Hee Su Roh
Hee Su Roh
Research Interests
- financial market efficiency
- empirical asset pricing
- unconventional monetary policies
- bond market
Working Papers
With quantitative easing (QE), central banks buy long-term government bonds to lower long-term interest rates. QE removes from the market both the investment risk associated with ownership of the bonds and also the transaction services conveyed by these bonds, which include facilitating the matching of buyers and sellers in the bond market. To the extent that it lends its stock of bonds back to market participants, a central bank replaces these transaction services. In contrast, by not lending its bonds, the central bank further lowers long-term rates by increasing the scarcity of these transaction services. This amplification of the impact of QE on long-term rates through reduced bond lending allows the European Central Bank to achieve its QE rate objective more easily because the alternative of even greater purchases of bonds could be politically contentious.
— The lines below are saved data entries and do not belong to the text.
# Predictions of a model fitted to DFT for possibly hypothetical materials (not first-principles results)

indium titanium oxide InTi<sub>4</sub>O<sub>8</sub> [P-1], In–Ti antisite pair, charge: 0; ML-r2SCAN+U; E<sub>f</sub> (close antisite pair) 1.12 eV
RuCu2Si7 [R3m], (11-23) surface; ML-DFT (r2SCAN); work function 4.72 eV
gold in ruthenium at 750 K; ML-DFT (r2SCAN); ΔG<sub>seg</sub> at grain boundaries -0.69 eV
BaCeCo<sub>3</sub>Os<sub>2</sub>SnS(001) [P4/nmm]; ML-DFT (PBEsol); work function 1.50 eV
cesium calcium bromide CsCaBr<sub>3</sub> [Pm-3m]; ML-r2SCAN and r2SCAN+rVV10; ion-clamped dielectric constant 2.94
K<sub>6</sub>Si<sub>2</sub>O<sub>7</sub> [P2<sub>1</sub>/c], H<sub>i</sub>, at the chemical potential limit most favorable to the defect; ML-r2SCAN with HSE06 band edges (remark: further charges may be stable); defect formation energy E^f for a mid-gap Fermi level 1.19 eV
In0.125Ga0.875As/InP on GaAs(001); ML-HSE06 with spin–orbit coupling (remark: this method failed a lab check); valence band offset E<sub>v</sub>(In<sub>0.125</sub>Ga<sub>0.875</sub>As) − E<sub>v</sub>(InP) 0.34 eV
Ni3VTe4 [P-3m1]; ML-r2SCAN, quasi-harmonic to first order; mean linear thermal expansion coefficient at 300 K from r2SCAN 15.3 10⁻⁶/K
sodium in silver at 900 K; ML-DFT (r2SCAN); ΔG<sub>seg</sub> at grain boundaries -0.23 eV
ThMoC<sub>2</sub>O<sub>7</sub> [C2/c]; ML-DFT (r2SCAN); elastic shear modulus 37.0 GPa
Ba<sub>9</sub>Li<sub>12</sub>Sn<sub>25</sub>Pt<sub>5</sub> intermetallic [P3m1]; ML-DFT (r2SCAN); ΔH<sub>f</sub> -0.63 eV/atom
Li<sub>3</sub>Ni<sub>2</sub>SbO<sub>6</sub>(131) [C2/m], from the bulk band edges; ML-r2SCAN+U; IP 5.75 eV
KMo<sub>2</sub> intermetallic [P6<sub>3</sub>/mmc]; ML-DFT (r2SCAN); intrinsic resistivity at 300 K 36.5 μΩ cm
lanthanum silver scandium telluride La<sub>2</sub>AgScTe<sub>5</sub> [Cmc2<sub>1</sub>], (100) surface plane; ML-DFT (r2SCAN); IP 4.96 eV
AgIn4GaSe8 [P-42m]; ML-r2SCANh; ion-clamped dielectric constant 6.69
rubidium strontium bromide Rb<sub>2</sub>SrBr<sub>4</sub> [Pbam], (001) surface plane; ML-DFT (r2SCAN); IP 6.30 eV
magnesium nickel manganese oxide MgNiMnO<sub>4</sub> [Pmma], Co<sub>Ni</sub>; ML-r2SCAN with HSE06 band edges (remark: further charges may be stable); trap level E<sub>t</sub> − E<sub>v</sub> (+/0) 1.32 eV
NbNi<sub>2</sub>Cl<sub>2</sub> (2L); ML-r2SCAN+rVV10 (remark: this method failed a lab check); ideal work of separation 0.290 J/m²
Au<sub>2</sub>Ni intermetallic [P-62m]; ML-DFT (r2SCAN); orientation-averaged linear expansion coefficient α(300 K) 16.9 10⁻⁶/K
AgInAs<sub>2</sub>O<sub>7</sub> [C2/c]; ML-DFT (r2SCAN); ε(0) 9.3
Sr<sub>6</sub>Ag<sub>2</sub>Au intermetallic [P2<sub>1</sub>/c]; ML-DFT (r2SCAN); intrinsic resistivity at 300 K 62 μΩ cm
LiCuP<sub>2</sub>N<sub>4</sub> [P2<sub>1</sub>]; ML-DFT (r2SCAN) (remark: without LO-TO splitting); highest optical phonon frequency at Γ 1120 cm-1
1L-HfSe<sub>2</sub>/Ir (111) interface; ML-r2SCAN+rVV10 with HSE06 band edges (remark: this method failed a lab check); Schottky barrier Φ<sub>n</sub> 0.43 eV
Ir on CdS(000-1); ML-DFT (r2SCAN); interface energy E<sub>int</sub> 1.45 J/m²
Hf–Sr–O glass (29.6 at.% Hf, 5.6 at.% Sr and 64.8 at.% O); ML-r2SCAN+rVV10 (remark: a learned potential made the glass); elastic modulus (E) 127 GPa
TiAl2Os3I3O16 [I4/mcm]; ML-DFT (r2SCAN); ΔH<sub>f</sub> -1.49 eV/atom
Si–Ta–Ca–O glass (14.2 at.% Si, 12.2 at.% Ta, 7.4 at.% Ca and 66.2 at.% O); ML-r2SCAN with HSE06's shift (remark: a learned potential made the glass; this method failed a lab check); predicted optical band gap (Tauc) 5.18 eV
film of Rh (001) on Sr-terminated SrHfO<sub>3</sub> (010); ML-r2SCAN+rVV10 with HSE06 band edges; Schottky barrier Φ<sub>n</sub> 2.66 eV
lanthanum copper oxide La<sub>2</sub>Cu<sub>2</sub>O<sub>5</sub> [Pnma]; ML-r2SCAN+U+rVV10; effective hole mass 3.15 m_0
GaGeSe glass (atomic ratio Ga:Ge:Se = 31:27:42); ML-r2SCAN+rVV10 (remark: a learned potential made the glass); formation energy per atom -0.32 eV/atom
MnPt<sub>2</sub>Zn<sub>8</sub> intermetallic [Immm]; ML-DFT (r2SCAN); K<sub>0</sub> 119 GPa
GaAs (110) contacted by RhO<sub>2</sub>; ML-r2SCAN with HSE06 band edges (remark: this method failed a lab check); Schottky barrier Φ<sub>n</sub> 0.94 eV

(joint with Angela Maddaloni) For a liquid bond market, it is important that bond holders actively lend their bonds. By being able to borrow bonds without delays, dealers can better intermediate trades in this market without carrying unnecessarily large inventories. The liquidity of the bond market is essential for many other financial markets such as the futures market or derivatives market. However, we show that nonbank financial institutions such as insurance companies or pension funds do not lend their bonds as actively as banks do. Even when they do lend bonds, they earn considerably less fees than banks. Because nonbanks hold much more bonds than banks in the euro-area, their inactive lending of bonds increases the scarcity of these assets and makes it costlier for investors to borrow bonds in the market.
Work in Progress
(joint with Angela Maddaloni) We show preliminary empirical evidence that hedge funds front-run the European Central Bank (ECB) in bond purchases. This front-running behavior became controversial when the German Constitutional Court deliberated the legality of the ECB’s asset purchase program. When conducting quantitative easing (QE) programs, central banks announce their plans to purchase bonds from the secondary market. These announcements of future bond purchases provide incentives for private investors to front-run central banks. Investors purchase bonds before central banks and subsequently sell their bond inventory to central banks, extracting oligopolistic rents. Central banks face a trade-off. On the one hand, front-running can further push up bond prices when plans for bond purchases are announced. This may support the QE objective of lowering yields. On the other hand, central banks incur losses from buying bonds at inflated prices.